Let's define the radial vector \vec{v}(r) = \hat{r}/r^{2} where \vec{r} = \vec{OP} (O being the origin of our coordinate system and P being our observation point at point (x, y, z)). Using spherical coordinates, demonstrate that \vec{\nabla<br /> } \cdot\vec{v}(r) = 0 everywhere except at r = 0. At r = 0, demonstrate that \vec{\nabla}\cdot\vec{v}(r) is going to infinity.

I can show the first part but I can't show how it goes to infinity when r = 0.

Homework Equations

\vec{\nabla}\cdot\vec{v} = \frac{1}{r^{2}}\frac{\partial(r^{2} v_{r})}{\partial r} + \frac{1}{r sin\theta}\frac{\partial}{\partial\theta}(sin\theta v_{\theta}) + \frac{1}{r sin\theta}\frac{\partial v_{\phi}}{\partial\phi}

The Attempt at a Solution

For the first part, because \vec{v} is only a function of r the two last terms in the divergence formula will equal zero. The first term becomes

\vec{\nabla}\cdot\vec{v}(r) = \frac{1}{r^{2}}\frac{\partial}{\partial r}(r^{2}\cdot\frac{1}{r^{2}}) = 0

zero as well, satisfying part a.

For part b, if we let r = 0 then \vec{v}(r) becomes infinitely large and I am not sure how to take the divergence of that.

Any help will be appreciated.

Thanks in advance,

KEØM

 

[vela]

Try applying Gauss's theorem where the volume is a sphere of radius R centered at the origin.

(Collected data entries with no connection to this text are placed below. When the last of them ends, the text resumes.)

DFT (r2SCAN) run on Au2 Hf1 Pt1 [P4/mmm] (remark: without LO-TO splitting) finished: highest phonon wavenumber at q = 0 (without LO–TO splitting) = 135 cm-1
DFT (r2SCAN) run on Os3 P2 Ti2 [R3m] finished: lowest zone-center optical phonon frequency (negative if imaginary) = 104.2 cm-1
DFT (PBEsol) run on F4 H2 K1 Tl1 [I422] (remark: without LO-TO splitting) finished: highest phonon wavenumber at q = 0 (without LO–TO splitting) = 1524 cm-1
HSE06+BSE run on Al1 B4 N5 [Imm2] finished: refractive index at 589 nm including excitonic effects = 2.155
DFT (PBEsol) run on calcite-type GaBO3 [R-3c], +0.8% uniaxial strain along [0001] finished: strain energy = 0.316 meV/atom, uniaxial stress σ (positive in tension) = 1.835 GPa
hybrid DFT (HSE06) run on Be1 Pb3 S4 [C2/m] finished: CBM effective mass = 0.26 m_0
DFT (r2SCAN) run on Be1 Cd1 Se1 Te3 Zn2 [Pm] finished: average distance d_avg from Zn to the 4 nearest atoms = 2.601 angstrom, average distance d_avg from Cd to the 4 nearest atoms = 2.733 angstrom
DFT (PBEsol) run on Ge [Cmcm] finished: cell volume per atom = 18.9 Å^3/atom; vs expt.: Ge (Fd-3m): volume = 22.64 Å³/atom (298 K, diffraction)
AM05 run on Fe1 S1 [P63/mmc] finished: theoretical E_g = 0.00 eV; vs expt.: Fe1 S1 (P-62c): band gap = 0.1 eV (p-type)
DFT (r2SCAN) run on InTe [Fm-3m], -2% uniaxial strain along [111] (remark: without LO-TO splitting) finished: highest phonon wavenumber at q = 0 (without LO–TO splitting) = 85 cm-1
DFT (r2SCAN) run on Rb2PdS2 [Immm], +1% uniaxial strain along [100] finished: static dielectric constant = 8.5
r2SCAN+SOC run on Nb2WAl3 [R-3m] finished: cell volume per atom = 16.2 Å^3/atom
DFT (PBEsol) run on Al1 Ga1 P2 [P3m1], +1.2% shear strain between [1-100] and [0001] finished: strain energy = 0.350 meV/atom, shearing stress (τ) = 0.464 GPa
DFT (LDA) run on N4 Sn3 [Pnma] (remark: doubtful: it includes the strain energy of another functional's geometry) finished: formation energy = -0.01 eV per atom
BEEF-vdW run on Zr3GeO8 [Pmmm] finished: isotropic aggregate V_S = 4.152 km/s, Debye temperature (elastic) = 595.2 K
DFT (r2SCAN) run on BaCaGa4O8 [Imm2] finished: lowest zone-center optical phonon frequency (negative if imaginary) = 81.18 cm-1, mean electronic dielectric constant ε_∞ = 3.317, n_avg (long-wavelength limit, mean over directions) = 1.821
DFT (PBEsol) run on Fr1 O2 Sc1 [P63/mmc] finished: Debye temperature (elastic) = 338.3 K
BEEF-vdW run on ZrRuNiZn [F-43m] finished: theoretical E_g = 0.00 eV
DFT (r2SCAN) run on Al1 F6 Ta1 [Fm-3m] finished: formation energy = -2.92 eV per atom
DD-r2SCANH run on Al1 Be1 Se4 Tl1 [I-4] finished: theoretical E_g = 1.85 eV
BEEF-vdW run on Bi1 Ge1 O5 Sb1 [Cm], +2.4% uniaxial strain along [001] finished: theoretical smallest direct gap = 2.233 eV
DFT (r2SCAN) run on Heusler TiCu2In finished: cell volume per atom = 14.9 Å^3/atom; vs expt.: volume = 15.05 Å³/atom (diffraction)
OFR2 run on As1 O6 Sb1 Sr1 [P312] (remark: doubtful) finished: hole effective mass (harmonic mean over directions) = 4.274 m_0
HSEsol+SOC run on tetragonal LiYO2 finished: theoretical smallest direct gap = 5.900 eV, hole effective mass (harmonic mean over directions) = 0.885 m_0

Then let R go to zero and argue the result only makes sense if div v is infinite at the origin.

 

[KEØM]

Thanks for replying vela.

So I use Gauss's theorem and I get:

\int_{0}^{2\pi}\int_{0}^{\pi}\int_{0}^{R}(\vec{\nabla}\cdot\frac{\hat{r}}{r^{2}})(r^{2}sin\theta dr d\theta d\phi) = \int_{0}^{2\pi}\int_{0}^{\pi}(\frac{\hat{r}}{r^{2}})\cdot(r^{2}sin\theta d\theta d\phi \hat{r})

After evaluating the integral on the right hand side I get:

\int_{0}^{2\pi}\int_{0}^{\pi}\int_{0}^{R}(\vec{\nabla}\cdot\frac{\hat{r}}{r^{2}})(r^{2}sin\theta dr d\theta d\phi) = 4\pi

So now do I let R in the integration limit go to zero? I am not sure what to do with the integral after that happens.

Thanks again,

KEØM

 

[vela]

Now you want to argue that div v can't be bounded. Assume it is bounded and show that if that's true, the LHS will vanish as R goes to 0. But this contradicts the fact that the RHS is constant.

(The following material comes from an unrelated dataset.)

Computed values

Ag7TaO6 (silver tantalum oxide) (space group R3) was studied in r²SCAN, where its m_e* equals 0.48 m_0. RbCrTe2 (rubidium chromium telluride) (space group R3m) was studied in GGA-PBEsol, where its volume equals 29.6 Å3/atom. SrAcGaO4 (strontium actinium gallium oxide) (space group I4mm) was studied in r²SCAN+D4 (remark: doubtful: it includes the strain energy of another functional's geometry), where its formation enthalpy equals -3.04 eV per atom. ordered Mg0.5Zn0.5O (space group P4/nmm) (2/2 SL) was studied in GGA-PBEsol, where its volume equals 9.6 Å3/atom. Mg6S5Te (space group Cm) was studied in GGA-PBEsol, where its hole effective mass m_h* harmonically averaged over directions equals 0.517 m_0, its Hill shear modulus equals 16.60 GPa, its E_VRH equals 45.04 GPa, its Poisson's ratio (Hill) equals 0.357 and its isotropic aggregate V_P equals 5.476 km s⁻¹. Within GGA-PBEsol, BiAg5Ba2Se2S4 (space group C2/m) is found to have a m_e* of 0.53 m_0. Within r²SCAN, SrCaCu2As2 (space group P-3m1) is found to have a formation enthalpy of -0.95 eV per atom. Within HSE06, ordered W0.75Mo0.25Se2 (space group P-6m2) (under biaxial strain of +1.2% in the (0001) plane) is found to have a computed band gap E_g of 1.18 eV. Cs2KAlH6 (cesium potassium aluminum hydride) (space group Fm-3m) was studied in LDA, where its lowest q = 0 optical phonon frequency ν_opt (minus sign if imaginary) equals 71.95 1/cm, its relative permittivity ε_r (electronic contribution, averaged over directions) equals 3.845, its orientationally averaged refractive index in the long-wavelength limit equals 1.961 and its optical anisotropy Δn (n_e − n_o) equals 0.000. Within r²SCAN+rVV10, ordered Sn2Se1.5S1.5 (space group P2/m) is found to have a formation enthalpy of -0.47 eV per atom. Zn5Se3STe (space group Cm) (under biaxial strain of +2% in the (001) plane) was studied in r²SCAN0, where its computed minimum direct band gap equals 2.997 eV. Within AM05, Hf3MnO (space group Pm-3m) (remark: without LO-TO splitting) is found to have a highest Γ-point phonon frequency of 561 1/cm. TaWV4 intermetallic (space group Cmmm) was studied in r²SCAN, where its volume equals 14.5 Å3/atom. Within N12, Zr6GaZn intermetallic (space group P-6m2) is found to have a D(E) averaged from about 0.2 eV below to about 0.2 eV above E_F of 1.044 states/eV per atom. Within r²SCAN+D4, BiTlNa2I4Br2 (space group P1) (remark: doubtful: it includes the strain energy of another functional's geometry) is found to have a formation enthalpy of -1.21 eV per atom. Within RS-DDH, lithium fluorosilicate (space group P-31m) is found to have a computed band gap E_g of 14.49 eV. ordered InSe0.75S0.25 (space group Cm) was studied in rVV10, where its Hill shear modulus equals 14.43 GPa, its E_VRH equals 37.06 GPa and its Poisson's ratio (Hill) equals 0.284. Ga3B2As4Sb (space group R3m) was studied in HSE06, where its computed minimum direct band gap equals 0.668 eV. Within SevenNet-0 (machine-learned potential), SrAg2O2 (strontium silver oxide) (space group P-3m1) is found to have a volume of 17.0 Å3/atom. Within r²SCAN, RhSrGeSi2 (space group I4mm) is found to have a D(E) averaged from about 0.2 eV below to about 0.2 eV above E_F of 0.361 states/eV per atom, a free-carrier plasma energy averaged over all directions of 4.144 eV, an intraband plasma frequency ω_p (E ∥ ab) of 4.022 eV, a Drude ħω_p (c-axis component) of 4.377 eV, a direction-averaged ρλ of 17.90 10⁻¹⁶ Ω m² and a basal-plane resistivity scaling figure of merit (ρ_0λ) of 18.45 10⁻¹⁶ Ω m². Within OFR2, TiNi2 intermetallic (space group Fd-3m) is found to have a formation enthalpy of -0.37 eV per atom. Ba3SrZn2As2Sb2 (space group Pm) was studied in r²SCAN, where its computed band gap E_g equals 0.71 eV. GdGeO (space group C2/m) was studied in HSE06, where its formation enthalpy equals -2.23 eV per atom. Within WC, LaNiSb (lanthanum nickel antimonide) (space group P6_3/mmc) is found to have a D(E) averaged from about 0.2 eV below to about 0.2 eV above E_F of 0.527 states/eV per atom.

(This is a hand-waving argument since the divergence theorem only holds for fields that are continuously differentiable over the entire volume, which v obviously isn't.)

 

[KEØM]

So just as a recap of what you said. If I assume that div v is finite everywhere then I can show that as I let R go to zero my left hand side goes to zero (because any integral with both integration limits of the same value will be zero). But this assumption can't be right because the RHS is non-zero and constant.

Now from this how can I show that \vec{\nabla}\cdot\frac{\hat{r}}{r^{2}} = 4\pi \delta^{3}(\vec{r})?

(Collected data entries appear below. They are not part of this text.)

Simulation summary

TiTeS (P3m1) / r²SCAN+rVV10 / bulk modulus B: 33 GPa
ScCrO3 (Pnma) / r²SCAN+U / bulk modulus B: 217 GPa
Pd<sub>4</sub>Ag<sub>3</sub> (R-3m) / r2SCAN / bulk modulus B: 148 GPa
Mn<sub>3</sub>MoS<sub>6</sub> (P-1) / r2SCAN / bulk modulus B: 64 GPa
Mo3Zn3N (Fd-3m) / PBEsol / bulk modulus B: 237 GPa
Ba<sub>3</sub>SeO<sub>6</sub> (R-3) / r²SCAN+rVV10 / bulk modulus B: 111 GPa
Gd(SeO<sub>3</sub>)Cl (Pnma) / r2SCAN / bulk modulus B: 40 GPa
VGa15Bi8P8 (C2) / r²SCAN+rVV10 / bulk modulus B: 63 GPa
YInO<sub>3</sub> (R-3) / r2SCAN / bulk modulus B: 160 GPa
La<sub>3</sub>TlO (Pm-3m) / r²SCAN+rVV10 / bulk modulus B: 74 GPa
Ca2Ir2Ga (Immm) / r²SCAN+rVV10 / bulk modulus B: 104 GPa
double perovskite Ba<sub>2</sub>InNbO<sub>6</sub> / r2SCAN / bulk modulus B: 157 GPa
TmRuP (P-62m) / r2SCAN / bulk modulus B: 167 GPa
BaZnOS (Cmcm) / r2SCAN / bulk modulus B: 67 GPa
AgCdAsO4 (Pnma) / r2SCAN / bulk modulus B: 96 GPa
Zn<sub>2</sub>ScSbO<sub>6</sub> (R3) / r2SCAN / bulk modulus B: 189 GPa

Can I simply say that because the divergence is zero everywhere except at r = 0 (where it is infinite) and it's integral over any volume independent of r is 4\pi\cdot 1 (properties of the 3D dirac delta function) it must be equal 4\pi\delta^{3}(\vec{r})?

Thanks again vela.

KEØM

 

[vela]

Yup, you got it.